On the way home, there was a sunbreak in the rain and when we turned a corner, a bright rainbow, and I thought, well, that’s almost too much – maybe I shouldn’t mention that rainbow on my blog - it’s just too much. But there it was. Then we passed a construction site and Charlie said, ‘Look! There’s a digger! Did you see it?’ and I said, ‘Well, no, I missed it, but I’ve seen diggers before.’ Surprisingly, he accepted that, and we drove on.


A few weeks back, we drove home from a party through the rain with a blue balloon.
The balloon pressed its head against the ceiling, then it leaned sideways so all I could see in the rear view mirror was blue.
Outside the car at home, Charlie reached for the balloon.
‘I’ll bring it inside,’ I said.
‘Give me the balloon,’ he said.
‘No, no.’ I was holding it tight. ‘I’ll carry it inside for you – or tie it to your wrist’, and he breathed in, calmly, ‘Just give it to me.’
We were standing on the footpath in the rain beside the open car door. I started talking. I said, ‘If you let go, this balloon will fly away,’ and he said, ‘Give it to me.’
I said: ‘Do you want—are you sure— ? If it slips out of your fingers, even for a second, it will go into the sky, and it will keep on going up, and you will never ever ever get it back. Do you understand?’

He reached out his hand. Bright blue balloon between us like a maypole, waiting to see what we would do.

I was thinking: he will lose it and he’ll cry, and he won’t understand that I can’t get it back for him. Like those sticks he used to collect in parks and when one snapped in half he would hand it to me and say, ‘Fix it.’

I was thinking: he might be able to hold onto it - he's three, his grip is getting stronger.

I was thinking: you have to let them make their own mistakes. It’s not a terrible loss, a balloon – maybe this is the best way to lose, feel loss, learn to move on—

Charlie reached his hand out, I gave him the balloon.

He lifted it up, opened out his fingers, and let it go.
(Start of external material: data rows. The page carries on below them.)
DFT results

Within HSE06 (partly with r²SCAN force constants) + T-matrix and Boltzmann transport, W_{C} in 4H-SiC (4H polytype, C(h) site, neutral, W relaxed off-site into an interstitial-vacancy-like configuration, directionally averaged) (remark: the same calculation in r2SCAN missed its lab check; from a small supercell, whose images affect the defect strongly) is found to have a lattice thermal conductivity at 300 K for a defect concentration of 1 × 10¹⁷ cm⁻³ of 461 W/(m K), a κ_lat(300 K) at a defect concentration of 1×10¹⁸ cm⁻³ of 405 W/(m K), a lattice thermal conductivity κ_l (300 K, 1e19 defects/cm³) of 269 W/(m K) and a phonon thermal conductivity at 300 K and a defect density of 1 × 10²⁰ cm⁻³ of 105 W/(m K).
Within HSE06 (partly with r²SCAN force constants) + T-matrix and Boltzmann transport, Mg_{i} in bixbyite In2O3 (Ia-3) (charge state +2, free-carrier scattering neglected, defect concentration 1 × 10²⁰ cm⁻³) (remark: the same calculation in r2SCAN missed its lab check on dopants that give free carriers; the defect's scattering is probably a little low) is found to have a mean phonon-defect scattering rate at 0.5 THz (force-constant perturbation only) of 0.025 ns⁻¹, a mean phonon-defect scattering rate at 1 THz (force-constant perturbation only) of 0.51 ns⁻¹, a mean phonon-defect scattering rate at 1.5 THz (force-constant perturbation only) of 3.6 ns⁻¹, a mean phonon-defect scattering rate at 2 THz (force-constant perturbation only) of 16 ns⁻¹, a mean phonon-defect scattering rate at 3 THz (force-constant perturbation only) of 100 ns⁻¹ and a mean phonon-defect scattering rate at 4 THz (force-constant perturbation only) of 120 ns⁻¹.
An O atom (bonded to 1 In, 1 Ga and 2 Zn; 3.23 Å from the defect) at an O vacancy (charge +2; the missing O was bonded to 2 In and 2 Zn; nearest metals Zn at 1.6 Å, Zn at 1.9 Å, In at 2.5 Å, In at 2.6 Å and Ga at 3.0 Å) in InGaZnO4 quenched into the amorphous state at 270 K ps⁻¹ was studied in LAK on r²SCAN geometries (remark: such values missed their lab check; a learned potential made the glass; includes a lasting rearrangement of the glass), where its C_Q(¹⁷O) equals -1.28 MHz.
Within r²SCAN+rVV10 on r²SCAN geometries, Cu_i in amorphous CaMgSi2O6 (energetically preferred site of each cell, arithmetic mean over cells) (remark: not checked against measurements; a learned potential made the glass) is found to have a charge-state transition level (+2/+1) referenced to the VBM of 1.07 eV and a charge-state transition level (+1/−1) referenced to the VBM of 3.58 eV.
Within r²SCAN+rVV10, a free-standing α-Al2O3(10-10) thin film (corundum, R-3c, 12 cation layers) (indexed using lattice constants 4.8 × 4.8 × 13.0 Å, double-sided O adsorption as peroxo species, +2 O per face per lateral cell of 62 Å²) (remark: not checked against measurements) is found to have a surface energy (mean of both faces, relative to the crystal and free O2 at 0 K) of 2.45 J/m^2, an E_rel (refs. bulk R-3c α phase and free O2, 0 K) of 392.6 meV per cation, an energy of the peroxide-bearing film minus that of the bare film and the O2 consumed, per added O of -0.399 eV and a vacuum-level difference ΔE_vac between the two sides (absolute value) of 0.00 eV.
Within r²SCAN on r²SCAN+rVV10 geometries, the adsorbed product of the step N-HfCl(NH2)2* + NH3 → N-Hf(NH2)3* + HCl (earlier: HfCl4 binds at N-H and loses Cl as HCl, then NH3 replaces the grafted group's Cl with NH2, releasing HCl (twice)) on β-Si3N4(0001) with 6.0 NH2 and 6.0 NH per nm² (coverage 0.67 per nm²) (remark: the product may have lower forms) is found to have a ΔE_vac relative to the adsorbate-free surface of 0.30 eV.
Within HSE06, a Ga_{Si}-Fe_{i} pair in Si (charge +1, spin 2, about Cs symmetry, nucleus: Si with 3 Si at 2.35 to 2.40 Å, 1 Ga at 2.49 Å and 1 Fe at 2.62 Å, 2.62 Å from the atom with the most spin, mean of 2 alike) (remark: the isotropic part lacks core polarization) is found to have a ²⁹Si isotropic hf coupling (A_xx + A_yy + A_zz)/3 of -9.58 MHz and an anisotropic ²⁹Si hyperfine constant b (A∥ = a + 2b) of -3.04 MHz.
A free-standing 0.63 nm thick (100) film of Mo (Im-3m) (4 atomic layers, with 10.1 F atoms/nm² adsorbed in an ordered layer on the top face, 300 K, current along [001]) was studied in r2SCAN (remark: not checked against measurements), where its G_ball/W (ΔE_F = -0.2 eV) equals 7.70 G₀/nm, its G_ball/W (ΔE_F = -0.1 eV) equals 7.09 G₀/nm, its G_ball/W (ΔE_F = +0.1 eV) equals 6.65 G₀/nm and its G_ball/W (ΔE_F = +0.2 eV) equals 6.56 G₀/nm.
Within r2SCAN, C_{i} in α-quartz SiO2 (P3_221) (total magnetization (μB): 1 for q = +1, 0 for q = 0) (remark: one charge is never the lowest (negative U); the same atoms are lower as another defect) is found to have a configuration coordinate displacement ΔQ for the +1/0 transition of 1.50 amu^½ Å and a max. atomic displacement, +1/0 of 0.11 Å.
Within RPBE//rev-vdW-DF2, the (3 1 0) CuAl surface (C2/m) (outer planes as cut: Al/Al/Al/Cu at depths of 0.0/0.1/0.2/0.5 Å, axes: 12.1 × 4.1 × 6.9 Å) (remark: not checked against measurements) is found to have an electron work function of 4.34 eV.
Li on Zr's site in monoclinic ZrO2 (P21/c) (net spin 1 μB at charge 0 and 0 μB at charge -1) was studied in HISS (remark: this method missed its lab check), where its acceptor ionization energy (0/−1) equals 2.09 eV and its charge-state transition level (0/−1) under the CBM equals 4.04 eV.
the gas-phase dissociative electron attachment e⁻ + HfCp2Br2 → HfCpBr2 + Cp⁻ was studied in B2GP-PLYP-D3(BJ)//ωB97X-D3(BJ) (remark: not checked against measurements), where its thermodynamic threshold energy at 0 K equals 2.38 eV.
Within r²SCAN+rVV10, a surface Si atom (bonded to Si and 3 Ti, and to 2 Si of the adsorbate; 0.1 Å above the adsorbate-free surface's top heavy atom) beside reacted Si2H6 (split into 2 × SiH3 (on Si and Ti)) on clean C54-TiSi2(001) (0.64 nm⁻² coverage) (remark: the thin slab distorts; the surface is metastable, as it has a lower form; other products may be lower) is found to have a silicon–silicon bond length of 2.49 Å, a shortest Si–Ti bond length of 2.58 Å, a longest Si–Ti bond of 2.76 Å, a shortest bond length Si-Si (to the adsorbate) of 2.36 Å and a longest bond length Si-Si (to the adsorbate) of 2.45 Å.
Within r2SCAN, Ru substituting for Ni at the Σ9 (221)[1-10] symmetric tilt grain boundary in CsCl-type NiAl (substituting for Ni 2.8 Å from the boundary plane, one solute atom per 0.74 nm²) (remark: not checked against measurements) is found to have a solute segregation energy, referenced to a substitutional site in bulk NiAl (negative values favour segregation) of 0.38 eV.
Within r²SCAN+rVV10, an isolated slab with 6 metal-atom layers built from bulk ferroelectric Pca21 Hf0.5Zr0.5O2 in the (001) orientation (NH3 coverage of 2 per 26 Å² on each side, polar axis along [001], Hf and Zr on alternating planes, faces identified by the as-cut polarization) (remark: not checked against measurements; the film left that phase as it relaxed, and what it became depends on the search) is found to have a surface excess energy per unit area relative to the parent crystal and gaseous NH3 at 0 K, averaged over both sides of 0.674 J/m^2 and a relative energy (references: bulk monoclinic P21/c and free NH3, 0 K) of 224.7 meV per cation.
gaseous Hhfac (name: hexafluoroacetylacetone (enol)) was studied in binary-encounter-Bethe (BEB) theory on Hartree-Fock orbitals with an ωB97M-V threshold (remark: not checked against measurements), where its electron energy at the peak of the ionisation cross section equals 114 eV.
Within r2SCAN, an O atom (neighbours Zn at 1.97 Å (which has 4 O), In at 2.13 Å (4 O), Zn at 2.23 Å (5 O), In at 2.23 Å (4 O); 2.23 Å from the defect) at an O vacancy (charge +1; the missing O was bonded to 3 In; nearest metals In at 2.0 Å, In at 2.0 Å, In at 2.2 Å, Zn at 3.2 Å and Zn at 3.2 Å) in In-Zn-O in the amorphous phase (In:Zn at. ratio 1:5) (remark: a learned potential made the glass; it may ionize in a larger cell; this form is never the stable one in HSE06) is found to have a s-projected atomic spin population (PAW sphere) of 0.007 electrons and an α minus β p-electron population in the atom's PAW sphere of 0.057 electrons.
An O atom (bonded to 3 In and 1 Ga; 2.35 Å from the defect) at an O vacancy (charge +2; the missing O was bonded to 3 In and 1 Ga; nearest metals In at 2.1 Å, Ga at 2.1 Å, In at 2.4 Å, In at 2.7 Å and Ga at 3.1 Å) in In-Ga-O in the amorphous phase (In:Ga at. ratio 2:1) was studied in r2SCAN (remark: not checked against measurements; a learned potential made the glass; without the cell's charged background, about 0.2 eV higher per unit of positive charge; with the core hole its sign may differ), where its initial-state O 1s core-level binding energy shift relative to the O average in the defect-free film equals 0.52 eV and its O 1s binding energy shift in the initial-state approximation, relative to the same atom without the defect equals 0.61 eV.
the gas-phase reaction Sb(NEtMe)3 → Sb(NHMe)(NEtMe)2 + C2H4 was studied in transition-state theory on r²SCAN-D4//PBE0-D3(BJ) (remark: not checked against measurements), where its log10(k∞/s⁻¹) at 200 °C equals -13.9, its log10(k∞/s⁻¹) at 300 °C equals -9.2 and its log10(k∞/s⁻¹) at 400 °C equals -5.8.
An In atom (neighbours O at 2.06, 2.09, 2.25 and 2.49 Å; H at 1.82 Å; nearest metal Zn at 3.28 Å; 1.82 Å from the defect) at interstitial H (charge -1; as H on metal; nearest metals In at 1.8 Å, In at 2.0 Å, Ga at 2.8 Å, Zn at 3.3 Å and Zn at 3.4 Å) in amorphous 4:2:3 indium-gallium-zinc oxide was studied in LAK ΔSCF on r²SCAN geometries (remark: not checked against measurements; a learned potential made the glass; usually not the lowest form at this charge; includes a lasting rearrangement of the glass; without the cell's charged background, about 0.2 eV higher per unit of positive charge), where its In 3d core-level binding energy shift relative to the In average in the defect-free film equals 0.23 eV.
V_{Al} in Al3Ni (Pnma) was studied in PBEsol + transition-state theory with r²SCAN vibrations (remark: the same calculation in r2SCAN missed its lab check on diffusion in compounds), where its log10 of the defect diffusion coefficient along the a axis in cm²/s at 300 °C equals -7.1.
Cu3Au-type NbIr3 (DFT-r2SCAN optimised crystal structure) was studied in r²SCAN with spin–orbit coupling, where its Sharvin conductance per unit area through the (001) plane equals 0.580 ×10¹⁵ S/m², its Sharvin conductance per unit area through the (110) plane equals 0.549 ×10¹⁵ S/m² and its Sharvin conductance per unit area through the (111) plane equals 0.561 ×10¹⁵ S/m².
Within transition-state theory on rev-vdW-DF2//r²SCAN+rVV10, the reaction O-H* + Ru(tmm)(CO)3 → O-Ru(CO)3(tmm·H)* (Ru(tmm)(CO)3 = tricarbonyl(trimethylenemethane)ruthenium) at a full inhibitor layer of ethanol (bound by EtOH + OH* → C2H5O* + H2O; 5.9 per nm²), less one molecule per cell, on amorphous HfO2 with 6.7 OH/nm² (lateral cell area 1.19 nm², under 10 Pa of gas) (remark: not checked against measurements; from a constrained structure, not a true saddle; one patch of a glass that a learned potential made; with estimated vibrations) is found to have a log10(k/s⁻¹) from the adsorbed state at 250 °C of -11.0.
Within r²SCAN+rVV10, polar Pca2₁ Hf0.5Zr0.5O2 containing Y on 6.25% of cation sites together with compensating O-site vacancies on 1.56% of O sites (lattice-matched to the polar phase's (111) plane under +1% biaxial strain, own minimum-energy orientation, cation disorder from a single Hf15Zr15Y2O63 SQS) is found to have an effective coordination number of O of 3.4 and a mean bond length around O of 2.146 Å.
Within r²SCAN+rVV10, the reaction Pb (adatom) + Ge (top layer) → Pb (top layer) + Ge (adatom) (incorporation of an adatom) on clean Si(001)-2×1, with its top layer of Ge (2.36 nm² cell) (remark: its k-points omit Γ, so the gap may be too wide) is found to have a highest occupied level of the slab (with Pb as an adatom, relative to vacuum) of -4.98 eV, a lowest unoccupied level of the slab (with Pb as an adatom, relative to vacuum) of -4.31 eV, a highest occupied level of the slab (with Pb in the top layer, and the Ge atom that it displaced as an adatom nearby, relative to vacuum) of -5.07 eV and a lowest unoccupied level of the slab (with Pb in the top layer, and the Ge atom that it displaced as an adatom nearby, relative to vacuum) of -4.37 eV.
Cd_{Ga} in GaN (total magnetization (μB): 1 for q = 0, 0 for q = -1) was studied in r2SCAN, where its configuration coordinate displacement ΔQ for the 0/-1 transition equals 0.60 amu^½ Å and its max. atomic displacement, 0/-1 equals 0.03 Å.
An In atom (bonded to 5 O at 2.08 to 2.28 Å) (the lower in coupling of 2 such) in In-Zn-O in the amorphous phase (In:Zn at. ratio 5:1) (quenched structure 1, no defects) was studied in LAK on r²SCAN geometries (remark: such values missed their lab check, which had only other elements; a learned potential made the glass), where its C_Q (e²qQ/h) of ¹¹⁵In equals -265 MHz.
Within HSE06, Ti_{Zn} in ZnTe (μ_i = μ_i(pure element) for every species) (remark: a hybrid suits this metal reservoir poorly; not checked against measurements) is found to have a defect formation energy with E_F halfway between the VBM and CBM of 0.16 eV, a stable charge state q at midgap E_F of 0.00 e, a defect formation energy ΔH_D,q (q = +1, E_F = E_V) of -0.49 eV and a defect formation energy ΔH_D,q (q = 0, E_F = E_V) of 0.16 eV.
Within r2SCAN, a Ti atom (bonded to 3 N at 2.05 to 2.10 Å, 1 O at 2.31 Å and 1 Zr at 3.46 Å; in the electrode's outer plane that the polarization points towards) in a stack of orthorhombic Hf0.5Zr0.5O2 sandwiched between two TiN(111) electrodes (remark: one small model of the interface; the stack's own moments are left out) is found to have a Bader charge on Ti in the ground state of 1.21 e.
Within scalar-relativistic r²SCAN, an isolated pair of neutral W and Bi atoms (lowest electronic state found, relative to the separate atoms) (remark: not checked against measurements; lacks spin-orbit coupling, which matters here) is found to have a potential energy of interaction with the atoms 1.2 Å apart of 153.0 eV, a potential energy of interaction with the atoms 1.3 Å apart of 102.0 eV, a potential energy of interaction with the atoms 1.4 Å apart of 67.86 eV, a potential energy of interaction with the atoms 1.5 Å apart of 45.43 eV, a potential energy of interaction with the atoms 1.6 Å apart of 29.72 eV and a potential energy of interaction with the atoms 1.8 Å apart of 11.37 eV.
gaseous FeO(OH)2⁺ (cation of: dihydroxooxoiron) was studied in ωB97M-V//ωB97X-D3(BJ) (remark: a ground state's spin is unsure; spin-contaminated), where its lowest-energy spin multiplicity equals 4.
Within rev-vdW-DF2, the reaction Co(iPr-amd)2* + O* → Co(CH3CH(CH2)NC(CH3)NCH(CH3)CH3)(iPr-amd)* + OH* on Co(0001) (iPr-amd: N,N'-diisopropylacetamidinate) (remark: this method missed its lab check; the barrier may be far too high, as the path may not begin at the reactant's lowest pose) is found to have an activation barrier with respect to the separately adsorbed reactants of 1.77 eV.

Then, while my face gasped, his lit up, and he went wild with excitement. The balloon was skidding up into the sky, and Charlie was jumping up and down on the spot, laughing, watching it, chattering madly – ‘it’s going on a holiday!’ I heard him say. I looked up too. I started to see what he meant.
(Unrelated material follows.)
formula, functional, average DOS within approximately ±0.4 eV of the Fermi level [states/eV per atom]
pyrochlore Ru2Cd2O7, PBEsol, 0.645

Afterwards, I wondered what happens to helium balloons when you let them go – whether they end up in orbit, millions of lost balloons in outerspace, or curve their way back to the ocean and get eaten by the whales. I did find some sites that said balloons may be choking the creatures of the sea. But then there was a study claiming most balloons will keep on rising until they reach a height at which they shatter. Then they’ll break into hundreds of tiny pieces, fall back to earth, and decay at the same rate as an oak leaf.
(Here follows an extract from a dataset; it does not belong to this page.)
DFT results

lithium chromium titanate (space group Pmc21, orthorhombic) / r²SCAN+U / largest atomic moment: 2.41 μB / magnetisation: 0.00 T / lead of parallel spins over the best other order: -8 meV per magnetic atom
chromium(III) oxide (space group R-3, rhombohedral) / r²SCAN+U / largest atomic moment: 2.47 μB / magnetisation: 1.39 T / lead of parallel spins over the best other order: 7 meV per magnetic atom [measured: Cr2O3 (corundum, R-3c): ordered moment 2.76 μB (for Cr)]
Na2CrMoN4 (space group I-4, tetragonal) / r²SCAN+rVV10 / largest atomic moment: 1.35 μB / magnetisation: 0.00 T / lead of parallel spins over the best other order: -2 meV per magnetic atom
Na8Fe2O7 (space group R-3) / DFT-r2SCAN / largest atomic moment: 3.54 μB / magnetisation: 0.00 T / lead of parallel spins over the best other order: -157 meV per magnetic atom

I suppose that when you let go of something, you have to try to do it the right way, the way that makes it shatter like glass then fall to the forest floor and disappear.


At the time, though, I was caught up in Charlie’s excitement — the balloon was going up but it was still itself, still blue — and I started to think about my Cello books, how I want there to be a girl, and she's sitting on a sloping roof in Cambridge, England, reading a book about Isaac Newton. Isaac and his falling apple, his glass prisms, his rainbows, and his fascination with things impossibly small, or impossibly large, or impossibly far away - while, at the same time, in the Kingdom of Cello, a boy in a dark grey woollen hat is walking across the white, white, snowy fields –

The balloon was going up, up, up, getting smaller, smaller, smaller, and we were laughing in amazement at the distance of it – that it could go so far, so fast, and get so small!

'Look, Charlie,' I said, 'you can still see it, it’s just a tiny speck but you can see it!' But then I turned and realised he'd stopped watching, he was heading for our front door to get in out of the rain.